Jay and I drove down to Laramie, Wyoming, last week - the first time we've been back since 2007. I wanted to see my friends Sue (in middle) and Mary (at right). We've corresponded via email since I left to come back to Idaho to care for Mom, but emails are no comparison to seeing people you love in person.
I love statuary and the University of Wyoming has in recent years planted mythic images of the Old West across it campus. You may know that the bucking horse Steamboat and his rider is the image on the Wyoming license plate. It is also the official image of the university. While Jay was working at the university, a huge statue of Steamboat was erected outside the football stadium.
Later a large colorful statue of the Shoshone Chief Washakie was erected in front of the university's Washakie Center. The university is proud to educate members of the Shoshone and Arapaho tribes of the Wind River Reservation .
I was delighted with the newest installation (added spring 2015) near the athletic field titled "Breaking Through," in honor of Title Nine women, depicting a young woman in 1920s western garb on a bronco. It is enormous, intended to match "Steamboat." Her hat alone weighs 500 pounds. The wall is reminiscent of Wyoming sandstone blocks used to construct early university buildings (still in use).
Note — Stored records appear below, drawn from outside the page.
* GaS<sub>3</sub>Sc (space group Cmc2<sub>1</sub>): r²SCAN+rVV10 shear modulus 22 GPa, Young's modulus 55 GPa
* Al<sub>3</sub>IrRe (space group I4<sub>1</sub>/amd): revTPSS energy of formation -0.50 eV/atom
* AgBaScTe<sub>3</sub> (space group Cmcm), V<sub>Ag</sub><sup>×</sup> defect, Ag-rich chemical potentials: r²SCAN+rVV10 defect formation energy 0.24 eV
* Cs2MgS3 (space group P-1), (001) surface: r²SCAN+rVV10 (remark: about 0.8 eV less on a face of like energy) semilocal ionisation energy 3.79 eV, semilocal electron affinity 1.14 eV
* HoP<sub>2</sub>Rh<sub>2</sub> (space group I4/mmm): DFT-r2SCAN bulk modulus 175 GPa
* Na2Zn11S12 (space group P-4m2), face: (1 1 12): r²SCAN+rVV10 share of the equilibrium shape on {1 1 12} 37 %
* Al<sub>2</sub>NiPt (space group Fm-3m): DFT-r2SCAN density 9.71 g/cm³, energy above competing phases 40 meV/atom, cohesive energy 5.23 eV/atom, states at Fermi level 0.37 per eV per atom
* Rb2KRh2I9 (space group P-3m1), (10-10) surface, against: TiO2: HSE06, as a correction to r²SCAN+rVV10 (remark: about 0.5 eV more on a face of like energy; the crystal distorts in a learned potential) ionisation energy by HSE06 5.72 eV, electron affinity by HSE06 4.09 eV
* HfInLiS<sub>4</sub> (space group P4<sub>1</sub>22): r²SCAN+rVV10 density 4.74 g/cm³, energy above competing phases 18 meV/atom, cohesive energy 4.72 eV/atom
* Be<sub>4</sub>CdTe<sub>5</sub> (010) surface (space group Imm2): r²SCAN+rVV10 surface energy 0.52 J/m2
* CaMg7O8 (space group Fm-3m): DFT-r2SCAN bulk modulus 157 GPa
* BaN<sub>6</sub>Zr<sub>4</sub> (space group P2/c): revTPSS net moment 0.00 μB/atom
* Fe<sub>4</sub>SiSnTi<sub>2</sub> (space group P4/mmm), compare: mixture: PBEsol against the same mixture relaxed again energy in PBEsol above the mixture of its competing phases -66 meV per atom
* Li<sub>2</sub>Mg<sub>3</sub>N<sub>10</sub>W<sub>5</sub> (space group R3m): DFT-r2SCAN volume 9.7 Å³/atom
* Mg<sub>2</sub>O<sub>9</sub>Sc<sub>2</sub>Sn<sub>2</sub> (space group P-3c1), ion: Cu, by: interstitial, directions: 1: HSE06 (on a learned potential's structures, which DFT didn't relax again where its forces were small, with any size correction from that potential's own relaxations, and in HSE06's lattice) migration barrier for interstitial Cu along the easiest path, by HSE06 1.62 eV
* MgSiO<sub>3</sub> (magnesium metasilicate) (space group P-1): PBE0 net moment 0.00 μB/atom
* Zr4PbB2N2 (space group P-6m2), (0001) surface: DFT-PBEsol work function 4.54 eV
* AsP3S6 (space group P21/m), (001) surface: r²SCAN+rVV10 (remark: about 0.5 eV less on a face of like energy) semilocal electron affinity 3.50 eV, semilocal ionisation energy 5.88 eV
* In<sub>3</sub>S<sub>4</sub>Zn (space group P3m1): r²SCAN+rVV10 energy of formation -0.60 eV/atom
* CaNi<sub>4</sub>Y (space group F-43m), compare: mixture: LDA against the same mixture relaxed again energy in LDA above the mixture of its competing phases -11 meV per atom
* Ru<sub>2</sub>Ti<sub>3</sub>V<sub>2</sub> (space group R-3m): DFT-r2SCAN shear modulus 98 GPa, Young's modulus 250 GPa
* I<sub>10</sub>TeW<sub>6</sub> (space group R32): DFT-HSE06 computed least direct gap 2.35 eV
* BiLa<sub>4</sub>O<sub>21</sub>Rb<sub>3</sub>Ta<sub>4</sub>Ti (space group P2<sub>1</sub>/m): DFT-PBEsol volume 16.4 Å³/atom
* Cu<sub>3</sub>P<sub>2</sub>Pt<sub>5</sub> (118) surface (space group I4/mmm): DFT-r2SCAN surface energy 1.22 J/m2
DFT results

ordered GeSe₀.₂₅Te₀.₇₅ in Pm, monoclinic by HLE16 => reflectance R at λ = 589 nm 66.63 %, refractive index at 589 nm 4.301, extinction coefficient κ (λ = 589 nm) 4.843, refractive index at 193 nm 1.119, extinction coefficient κ (λ = 193 nm) 1.589
wurtzite GaN, Hf_Ga, site fraction 1/18 by DFT (PBEsol) => reflectance R at λ = 589 nm 14.07 %, refractive index at 589 nm 2.199, extinction coefficient κ (λ = 589 nm) 0.041, refractive index at 193 nm 2.622
Zn₄AlIn₃N₄O₄ in P1, triclinic by hybrid DFT (HSE06) => reflectance R at λ = 589 nm 19.34 %, refractive index at 589 nm 2.550, extinction coefficient κ (λ = 589 nm) 0.206, refractive index at 193 nm 2.278, extinction coefficient κ (λ = 193 nm) 0.788
CaGe₂P₂ in C2/m, monoclinic by DFT (LDA) => reflectance R at λ = 589 nm 48.99 %, refractive index at 589 nm 5.045, extinction coefficient κ (λ = 589 nm) 1.738, refractive index at 193 nm 0.668, extinction coefficient κ (λ = 193 nm) 2.163
MoWTl₂O₈ in Immm, orthorhombic by DFT (PBEsol) => reflectance R at λ = 589 nm 15.81 %, refractive index at 589 nm 2.170, extinction coefficient κ (λ = 589 nm) 0.511, refractive index at 193 nm 1.590, extinction coefficient κ (λ = 193 nm) 1.096
La4Pt4MgIn in P4/m by DFT (PBEsol) => reflectance R at λ = 589 nm 47.81 %, refractive index at 589 nm 2.516, extinction coefficient κ (λ = 589 nm) 2.631, refractive index at 193 nm 1.174, extinction coefficient κ (λ = 193 nm) 2.138
Zr₂MoO₆ in C2/m, monoclinic by MS0 => reflectance R at λ = 589 nm 17.94 %, refractive index at 589 nm 2.462, extinction coefficient κ (λ = 589 nm) 0.120, refractive index at 193 nm 2.396, extinction coefficient κ (λ = 193 nm) 0.952
Ru5Pt3Al8 in Pm-3m by v2-sregTM (remark: doubtful) => reflectance R at λ = 589 nm 46.92 %, refractive index at 589 nm 2.806, extinction coefficient κ (λ = 589 nm) 2.581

There are plenty of nice hotels and restaurants in Laramie and it's a tourist draw in the summer. One of the nicest places to visit is the American Heritage Center and Art Museum, the building designed by architect Antoine Predock.
So, next time you fly into Denver and rent a car, drive two and a half hours north through Cheyenne to Laramie and spend a couple of days. And be sure to eat at the restaurant down on 1st Street (originally Railroad Street) and Ivinson, where you can watch trains go past on the old Union Pacific rails across the street. The restaurant's second floor and that of other buildings near the tracks were originally whorehouses attracting railroad workers and cowboys off the range, the university boys being too poor to indulge in that particular sin.